REQUIREMENTS FOR SPACE TOURISMMarket
There have been some preliminary market surveys, by Rockwell International, Space Expeditions, the Japanese Rocket Society, etc. (results of some of which are available at the Space Future web site). These have indicated potentially strong interest in public space travel (a huge fraction of the populace of all the industrial democracies would pay various amounts of money to go), but there have been no rigorous scientific surveys combined with focus groups that can be "taken to the bank" by a space tourism company.
This is ironic and, to proponents of space development and particularly space tourism, frustrating, because such surveys would cost a pittance (<<1%), compared to current government programs, such as NASA's X-33, that are ostensibly aimed at reducing the cost of access to space. In addition, their value in promoting confidence in the market to potential space tourism investors would be vast, in comparison to the technology studies toward which the majority of U.S. government funds are currently being deployed.
In the absence of such studies, however, or perhaps in conjunction with them, it would be useful to plumb the market for currently-existing experiences.

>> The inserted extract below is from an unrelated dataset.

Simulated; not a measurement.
{"formula": "Ge2ON2", "space_group": "Cmc2_1", "property": "point defect", "of": {"defect": "Al on Ge's site"}, "method": {"name": "DD-RSH-CAM supercell at one k-point, with the atoms held where r²SCAN left them after a search in PBEsol, and corrected for its size", "program": "VASP 6.6.1, with our DFT code for the band gap and the permittivities, and pydefect 0.10.1 for the correction", "known_error": "Four deep acceptors' levels were 0.4 to 1.2 eV deeper than measured."}, "notes": ["Charges from +1 to −1 were calculated, in a supercell of 60 atoms whose images lie 9.8 Å apart. There, at one mean-value k-point, away from Γ, VASP relaxed eight defect structures with PBEsol, and then, with r²SCAN, the best at each charge that the defect held. A relaxation stops, often at its first step in the second functional, once it is predicted to gain under 4 meV more in the first or 8 meV in the second, and that gain is counted. One that runs out of steps may have up to 50 meV left. The size correction (after Kumagai and Oba) uses a static permittivity of 6.6 to 7.6 by axis.", "Only the nearest neighbours are listed, so longer bonds may be left out.", "In our tests on nine oxides of Zn, Cd or main-group metals, DD-RSH-CAM's gap was always wider than the measured one, by 0.7 eV on average. So this gap may be too wide, and levels may lie nearer one edge or both than is given.", "The remaining notes are on the crystal's structure and ground state.", "The gap in r²SCAN is typically 20 to 30% too narrow, by our tests."], "caution": "Some of these results are doubtful; see the notes after them.", "structure": {"cell": {"a": 9.33, "b": 5.775, "c": 5.124}, "sites": [["Ge", "8b", 0.1751, 0.1542, 0], ["O", "4a", 0, 0.2404, 0.0817], ["N", "8b", 0.2083, 0.1283, 0.6508]], "relaxed_in": "r²SCAN", "starting_structure": "a measured one from the Crystallography Open Database"}, "values": {"host_band_gap_eV": 5.72, "stable_charges": [0, -1], "further_charges_may_be_stable": true, "transition_levels": [{"charges": "0/-1", "above_valence_band_eV": 2.05, "below_conduction_band_eV": 3.67}]}, "ground_state": {"method": "r²SCAN", "program": "our DFT code", "energy_above_hull_meV_per_atom": 4, "magnetic_order": "none"}, "notes_on_the_results": {"notes": ["VASP then ran DD-RSH-CAM on three of the defect's structures and on the perfect cell, with the atoms held. Those are the states that were stable in r²SCAN or might become so, and the hybrid hasn't tested any other charge. The valence-band top is the perfect cell's highest level, moved by r²SCAN's step from its k-point to the true top, and the gap of 5.7 eV is DD-RSH-CAM's by our DFT code. DD-RSH-CAM's share of exact exchange falls from 100% at short range to 26% at long range, which is the inverse of the crystal's electronic permittivity, and is half way between at 0.4 Å.", "As the Fermi level rises through the gap, the defect's charge goes from 0 to −1. (0/−1) lies 2.05 eV above the valence-band top and 3.67 eV below the conduction-band bottom. No positive state was found to be stable in the gap (but no starting structure put a second hole into the first one's distortion).", "Counting from the valence-band top, the study from r²SCAN's energies, in HSE06's gap of 4.4 eV, has (0/−1) at 1.39 eV. That puts (0/−1) 3.04 eV below HSE06's conduction-band bottom. That study's energy at a charge of 0 isn't plain r²SCAN's, whose self-interaction tends to spread a carrier. The trapped hole's energy is taken from its orbital, as calculated in the same structure without that carrier.", "At a charge of −1, it has 1 O at 1.73 Å and 3 N at 1.84 Å, where Ge had 1 O at 1.76 Å and 3 N at 1.83 Å. At a charge of 0, with one unpaired electron and 80% of the atoms' spin on one N, it has 1 O at 1.71 Å and 3 N at 1.82 to 1.91 Å, where Ge had 1 O at 1.76 Å and 3 N at 1.83 Å.", "At a charge of −1, DD-RSH-CAM leaves a force of 0.9 eV/Å, net of any in the perfect cell, on an atom, so that state might gain up to some tenths of an eV by relaxing. With self-interaction taken out, the study in r²SCAN traps a hole 1.39 eV from the valence-band top, at a charge of 0. Methods can differ by half an eV or more on such a carrier, even on one structure.", "The remaining notes are on the crystal's structure and ground state.", "Only estimates put some other structures of this formula higher, so one may still be lower. They rest partly on a stored DFT result in VASP's r²SCAN, shifted by a fit to the scale of our DFT code's r²SCAN, and partly on structures that a learned potential relaxed, and DFT didn't."]}, "run_times": {"this_property": ["Our DFT code, r²SCAN DFPT permittivity and Born charges with their ground state (10 atoms, 72 k-points, further k-points of its own for the field's response): 17 s on 16 vCPUs (Intel Xeon).", "Our DFT code, RPA@r²SCAN dielectric matrix at one q-point with its ground state (10 atoms, 4 k-points, 1,239 empty bands, 150 eV screening cutoff): 22 s on 16 vCPUs (AMD EPYC).", "Our DFT code, DD-RSH-CAM single point (10 atoms, 48 k-points): 25 s on 16 vCPUs (AMD EPYC).", "Our DFT code, DD-RSH-CAM's screened stand-in single point with band energies (10 atoms, 48 k-points, bands at 2 k-points): 54 s on 16 vCPUs (AMD EPYC).", "Our DFT code, r²SCAN single point (10 atoms, 72 k-points): 11 s on 4 vCPUs (AMD EPYC).", "Our DFT code, HSE06 single point with band energies (10 atoms, 48 k-points, bands at 2 k-points): 41 s on 16 vCPUs (AMD EPYC).", "Our DFT code, r²SCAN single point with band energies (10 atoms, 180 k-points, bands at 4 k-points): 15 s on 4 vCPUs (AMD EPYC).", "Our DFT code, r²SCAN DFPT Γ-point phonons, permittivity and Born charges with their ground state (10 atoms, 72 k-points, further k-points of its own for the field's response): 11 s on 16 vCPUs (AMD EPYC).", "pydefect, finite-size charge corrections, 14 runs: 2 to 4 s each on 4 vCPUs, summing to 34 s.", "Its runs, timed or not, include those on the perfect crystal, and the semilocal search for the defect's structures."]}}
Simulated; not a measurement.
{"formula": "Ca5UN4", "space_group": "C2/m", "property": "refractive index and optical absorption", "method": {"name": "r²SCAN by independent particles, moved to HSE06's gap, without excitons, local fields, phonons or spin–orbit coupling", "program": "dft", "known_error": "We have no test on magnets, and in our tests on 54 other crystals with direct gaps over 1.2 eV, it missed the refractive index measured below the gap by 3% on average."}, "notes": ["Spin–orbit coupling, which is left out, splits a partly filled f shell, and may change the gap and this spectrum markedly.", "The onsets share the error of HSE06's gap. We have no test on such magnets, and in our tests on four magnetic dioxides of actinides HSE06 missed the measured gap by 0.3 eV on average.", "The remaining notes are on the crystal's structure and ground state.", "A partly filled 5f shell has several states in r²SCAN, and a calculation can end in one that is up to 0.1 eV per atom above the lowest, with another gap and another ranking of the magnetic orders. In our tests against measurement, r²SCAN bound U₂N₃ too strongly, by 0.12 to 0.15 eV per atom, though it had UN's formation energy right.", "The ground state's moments on uranium are the spins alone, without the orbital moments that spin–orbit coupling brings. The real moments on uranium, and their order, may be quite different, or they may vanish.", "r²SCAN puts the filled 5f levels of uranium too high and the empty ones too low, so the real gap may be much wider than r²SCAN's.", "r²SCAN can choose the wrong magnetic order, or give one to a crystal that really has none."], "caution": "Some of these results are doubtful; see the notes after them.", "structure": {"cell": {"a": 15.274, "b": 3.559, "c": 7.201, "beta": 102.68}, "sites": [["Ca", "2a", 0, 0, 0], ["Ca", "4i", 0.3339, 0, 0.6467], ["Ca", "4i", 0.3379, 0, 0.196], ["U", "2c", 0, 0, 0.5], ["N", "4i", 0.1502, 0, 0.5697], ["N", "4i", 0.5, 0, 0.283]], "relaxed_in": "r²SCAN", "starting_structure": "a calculated one from the Alexandria database"}, "values": {"refractive_index_at_long_wavelengths": 3.24, "electronic_permittivity": 10.5, "refractive_index_at_589_nm": 2.56, "refractive_index_at_589_nm_by_polarisation": {"at 17° from b": 2.19, "at 32° from a": 2.39, "at 41° from c": 3.03}, "birefringence_at_long_wavelengths": 0.869, "birefringence_at_589_nm": 0.84, "abbe_number": null, "onset_of_direct_absorption_at_1_per_μm_eV": 0.74, "onset_above_band_gap_eV": 0.1, "onset_of_direct_absorption_at_10_per_μm_eV": 0.81, "direct_absorption_at_589_nm_per_μm": 16, "efficiency_of_an_ideal_solar_cell_0.5_μm_thick_by_direct_absorption_percent": 19.9}, "ground_state": {"method": "r²SCAN", "program": "dft", "energy_above_hull_meV_per_atom": 37, "magnetic_order": "antiferromagnetic"}, "notes_on_the_results": {"notes": ["Every transition is moved up by 0.06 eV, which makes the least direct gap 0.73 eV, as in HSE06. The band gap in HSE06 is 0.65 eV, and without phonons nothing is absorbed between the two.", "The transition across r²SCAN's least direct gap is weak: its Kane energy 2|p|²/m is 0.03 eV, as a mean over polarisations. The first transition at that point whose mean Kane energy is 1 eV or more lies 2.81 eV higher. But absorption is strong just above that gap, so the transition across the least direct gap doesn't describe the edge.", "Some polarisation reaches 1 per μm at 0.73 eV, and at 0.99 eV all of them do, a spread of 0.26 eV. The first polarisation lies at 12° from b and the last perpendicular to the ab plane, 85° apart.", "Up to 8 eV, the mean ε₂, smoothed by 0.1 eV, has peaks of 8.4 at 0.9 eV, 6.3 at 3.5 eV and 4.3 at 7.0 eV.", "Light of 589 nm lies above the direct gap, so the index there is the real part of a complex one, which we haven't tested and which can change fast with the wavelength. The mean index rises by 0.1531 from 656 to 486 nm, for an Abbe number of 10.2, which doesn't count, since the crystal absorbs at or near those wavelengths.", "Sunlight (AM1.5G) offers 61.1 mA/cm² above the band gap of 0.65 eV, of which a film 500 nm thick on a mirror, with no reflection at its front, absorbs 58.2 by direct transitions. With only the radiative loss of a perfect absorber with that gap, a film's efficiency would be 19.9%.", "In a magnet one shift for all transitions is crude, and those within an ion's own shell, which colour many such crystals, are missing. Its magnetic order, with its orbitals, has less symmetry than the given structure, and so adds to any difference between polarisations. Domains, or warmth, would average that part out. With uranium, spin–orbit coupling could lower the edge by anything from almost nothing to about 1.2 eV, and no value from this spectrum is corrected for that. If p, d or f levels of uranium form a band edge, spin–orbit coupling mixes them, which can brighten a weak or forbidden transition, though not one that parity forbids, and can shrink the spread between polarisations. r²SCAN misplaces the f levels of uranium, so the transitions from or to them are unreliable.", "The remaining notes are on the crystal's structure and ground state.", "In its magnetic order, a distortion shifts atoms by up to 0.02 Å, which is averaged out in the structure that is given.", "The ground state's band edges weren't searched for again with spin–orbit coupling, so its gap with that may be too wide."]}, "run_times": {"this_property": ["HSE06 single point with band energies, 2 runs (40 atoms, 12 k-points, bands at 9 k-points, spin-polarised): 25 to 40 min each on 32 vCPUs (Intel Xeon).", "PBEsol+U single point, 2 runs (40 atoms, 4 k-points, spin-polarised): 66 s to 2.5 min each on 4 vCPUs (Intel Xeon).", "PBEsol+U search for the lowest filling of the orbitals (40 atoms, 4 k-points, spin-polarised, light settings): 85 s on 4 vCPUs (Intel Xeon).", "r²SCAN single point with independent-particle optics, 2 runs (40 atoms, 60 k-points, spin-polarised): 10 min (1 k-point for the optics, 203 empty bands) and 3.7 h (296 empty bands, k·p interpolation between the k-points) on 16 vCPUs (Intel Xeon).", "Together these used 96 vCPU-hours."]}}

This would permit us to determine the willingness of wealthy individuals to pay for actual space-related activities, and to flush out potential issues in providing space experiences to the general public (to be discussed in the sections following).
Based on our nation's specific experience over the past forty-plus years in space, and general experience with state bureaucracies throughout human history, it is clear that the government and its traditional aerospace contractors are not going to reduce the cost of space on their own—they currently (and for the foreseeable future) have few incentives to do so. For instance, the government market remains essentially non-elastic with respect to price. We must have new investment from the private sector to satisfy true market demand, in order to dramatically reduce the unit costs of access to low earth orbit, which in turn is the key to opening the new frontier of space. However, only a demonstrated market will draw in that necessary investment.